Said Robin Stueber, Grassroot Institute chairman: “We’ve lost one of the bravest and most courageous fighters for liberty. He worked to the very end passing on his optimism and belief in the power of each person to create their own destiny.”

Said Keli’i Akina, Grassroot Institute president and CEO: “Dick Rowland was an inspiring leader whose life advanced the cause of liberty in Hawaii and across the world. I will always be grateful to him as a role model, mentor and friend.”

Rowland’s daughter Connie Cleere Cole shared that he was very comfortable at the end, and he had listened to every voicemail left on his phone. Daughter Linda Zimmerhanzel added that “he was his vibrant, enterprising self until the last week — running the Franklin County Census efforts and taking his three-mile walks every day the weather allowed.”

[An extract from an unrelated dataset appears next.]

Computed values

transition-state theory on rev-vdW-DF2//r2SCAN+rVV10 predicts that the reaction Ru(PhEt)(Et-chd·H)* + H2 → RuH(PhEt)* + Et-chd·H2 on amorphous Al2O3 with 7.2 OH sites per square nanometer on which Ru(PhEt)(Et-chd) has chemisorbed by Ru-O bond formation and H transfer from surface O-H to the Et-chd ligand (1.11 nm² surface unit cell, gas-phase pressure of 10 Pa) (remark: not checked against measurements; a higher saddle may lie on the way; a lower path may exist; its electronic state is in doubt; one patch of a glass that a learned potential made; the slab has a lower form; with estimated vibrations) has a log10 of the rate constant from the adsorbed state in s⁻¹ at 250 °C of -2.5. transition-state theory on rev-vdW-DF2//r2SCAN+rVV10 gives the reaction HfCl4 → HfCl3* + Cl* (opening one of the surface's Si-O bonds) on amorphous SiO2 with 4.1 F per nm² (1.45 nm² cell, gas at 10 Pa) (remark: this method missed its lab check on sticking probabilities; one patch of a glass that a learned potential made; the slab has a lower form; with estimated vibrations) a log10 of the rate constant from the adsorbed state in s⁻¹ at 250 °C of 1.3. transition-state theory on optB88-vdW//r2SCAN+rVV10 gives the reaction [C6H6N]* + Zr(NMe2)4 → NMe2* + [C6H6N]Zr(NMe2)3 (Zr(NMe2)4 = tetrakis(dimethylamido)zirconium) at a full inhibitor layer of aniline (bound by aniline → C6H6N* + ½ H2; 4.5 per nm²) on bare TiN(100) (1.78 nm² cell, gas at 10 Pa) (remark: not checked against measurements; from a constrained structure, not a true saddle; its electronic state is in doubt; with estimated vibrations) a log10 of the rate constant from the adsorbed state in s⁻¹ at 250 °C of -32.9. transition-state theory on rev-vdW-DF2//r2SCAN+rVV10 predicts that the reaction [C2H3O2]* + HfCp2Me2 → Me* + [C2H3O2]Hf(C5H5)2Me (HfCp2Me2 = bis(cyclopentadienyl)dimethylhafnium) at a full inhibitor layer of acetic acid (bound by AcOH + NH2* → C2H3O2* + NH3; 4.3 per nm²), less one molecule per cell, on amorphous Si3N4 with surface densities of 4.3 NH2 and 4.3 NH per nm² (1.16 nm² surface unit cell, gas-phase pressure of 10 Pa) (remark: not checked against measurements; its edge-sharing tetrahedra may be unusually reactive; one patch of a glass that a learned potential made; the slab has a lower form; with estimated vibrations) has a log10 of the rate constant from the adsorbed state in s⁻¹ at 250 °C of -9.4. transition-state theory on rev-vdW-DF2//r2SCAN+rVV10 predicts that the reaction [C4H7O]* + HfCp(NMe2)3 → NMe2* + [C4H7O]Hf(C5H5)(NMe2)2* (HfCp(NMe2)3 = (cyclopentadienyl)tris(dimethylamido)hafnium) at a full inhibitor layer of butanal (bound by butanal → C4H7O* + ½ H2; 3.8 per nm²) on bare ruthenium(0001) (1.57 nm² surface unit cell, gas-phase pressure of 10 Pa) (remark: not checked against measurements; an unconfirmed saddle; with estimated vibrations) has a log10 of the rate constant from the adsorbed state in s⁻¹ at 250 °C of -17.1. transition-state theory on optB88-vdW//r2SCAN+rVV10 gives the reaction WCl5 → WCl4* + Cl* at a full inhibitor layer of aniline (bound by aniline → C6H6N* + ½ H2; 2.0 per nm²), less one molecule per cell, on bare tungsten(110) (1.48 nm² surface unit cell, gas-phase pressure of 10 Pa) (remark: not checked against measurements; with estimated vibrations) a log10 of the rate constant from the adsorbed state in s⁻¹ at 400 °C of 11.2. transition-state theory on optB88-vdW//r2SCAN+rVV10 predicts that the reaction O-H* + Hf(MeCp)2Me(OMe) → O-Hf(MeCp)2Me* + MeOH (Hf(MeCp)2Me(OMe) = methoxo(methyl)bis(methylcyclopentadienyl)hafnium) at a full inhibitor layer of acetylacetone (enol) (bound by Hacac + OH* → C5H7O2* + H2O; 3.3 per nm²), less one molecule per cell, on OH-terminated amorphous HfO2 (6.7 OH nm⁻²) (1.19 nm² surface unit cell, gas-phase pressure of 10 Pa) (remark: not checked against measurements; a spectator ligand has slipped on or left its metal; one patch of a glass that a learned potential made; with estimated vibrations) has a log10 of the rate constant from the adsorbed state in s⁻¹ at 250 °C of -10.1. transition-state theory on optB88-vdW//r2SCAN+rVV10 gives the reaction Ta(NMe2)5 → Ta(NMe2)4* + NMe2* (Ta(NMe2)5 = pentakis(dimethylamido)tantalum) at a full inhibitor layer of acetylacetone (enol) (bound by Hacac → C5H7O2* + ½ H2; 2.7 per nm²), less one molecule per cell, on bare copper(111) (1.48 nm² surface unit cell, gas-phase pressure of 10 Pa) (remark: not checked against measurements; an unconfirmed saddle; the inhibitors move aside, over an unknown barrier; with estimated vibrations) a log10 of the rate constant from the adsorbed state in s⁻¹ at 250 °C of -2.0. transition-state theory on ωB97M-V//r2SCAN+rVV10 predicts that the reaction O-[C3H9Si]* + MoO2Cl2 → O-MoOCl2(O[C3H9Si])* at a full inhibitor layer of (dimethylamino)trimethylsilane (bound by SiMe3(NMe2) + H* → SiC3H9* + C2H7N; 3.4 per nm²), less one molecule per cell, on OH-terminated amorphous TiO2 (4.1 OH nm⁻²) (1.46 nm² surface unit cell, gas-phase pressure of 10 Pa) (remark: not checked against measurements; one patch of a glass that a learned potential made; with estimated vibrations) has a log10 of the rate constant from the adsorbed state in s⁻¹ at 400 °C of -0.9.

Connie said her father had become well-known in Russellville through his work as senior coordinator for the Franklin County Census Committee for the State of Alabama, even though he moved there just three years ago to be with family.

Originally from Texas, Rowland moved to Hawaii in 1971 when he was still in the U.S. Army. He retired as a colonel four years later, then worked 26 years as an insurance salesman with Northwestern Mutual, before retiring to start the Grassroot Institute of Hawaii. His goal was to educate isle residents about individual liberty, the free market and limited government. He was then 71 years old.

Just a few days ago, in his weekly “President’s Corner” column, Akina recalled that Rowland’s philosophy is why the institute’s name is “Grassroot,” not “Grassroots.” It was Rowland’s belief, Akina said, that “real change starts with the individual. In his words, ‘If liberty is to be, it is up to me!'”

Another popular Rowland aphorism is, “The bigger government gets, the smaller you get.”

Rowland also always encouraged people to have an “attitude of gratitude.”

Said Akina: “We at the Grassroot Institute of Hawaii will always be grateful for Dick Rowland’s plain-spoken wisdom, his intellect, his humor, his compassion and his warmth. We already miss him dearly, but he will always be in our hearts. We extend our deepest condolences to his family. They can take heart knowing that so many people think the world of Dick Rowland.”

Besides his daughters Connie and Linda, Rowland is survived by third daughter Michelle Sanoske, nine grandchildren, seven great-grand children and one great-great grandchild.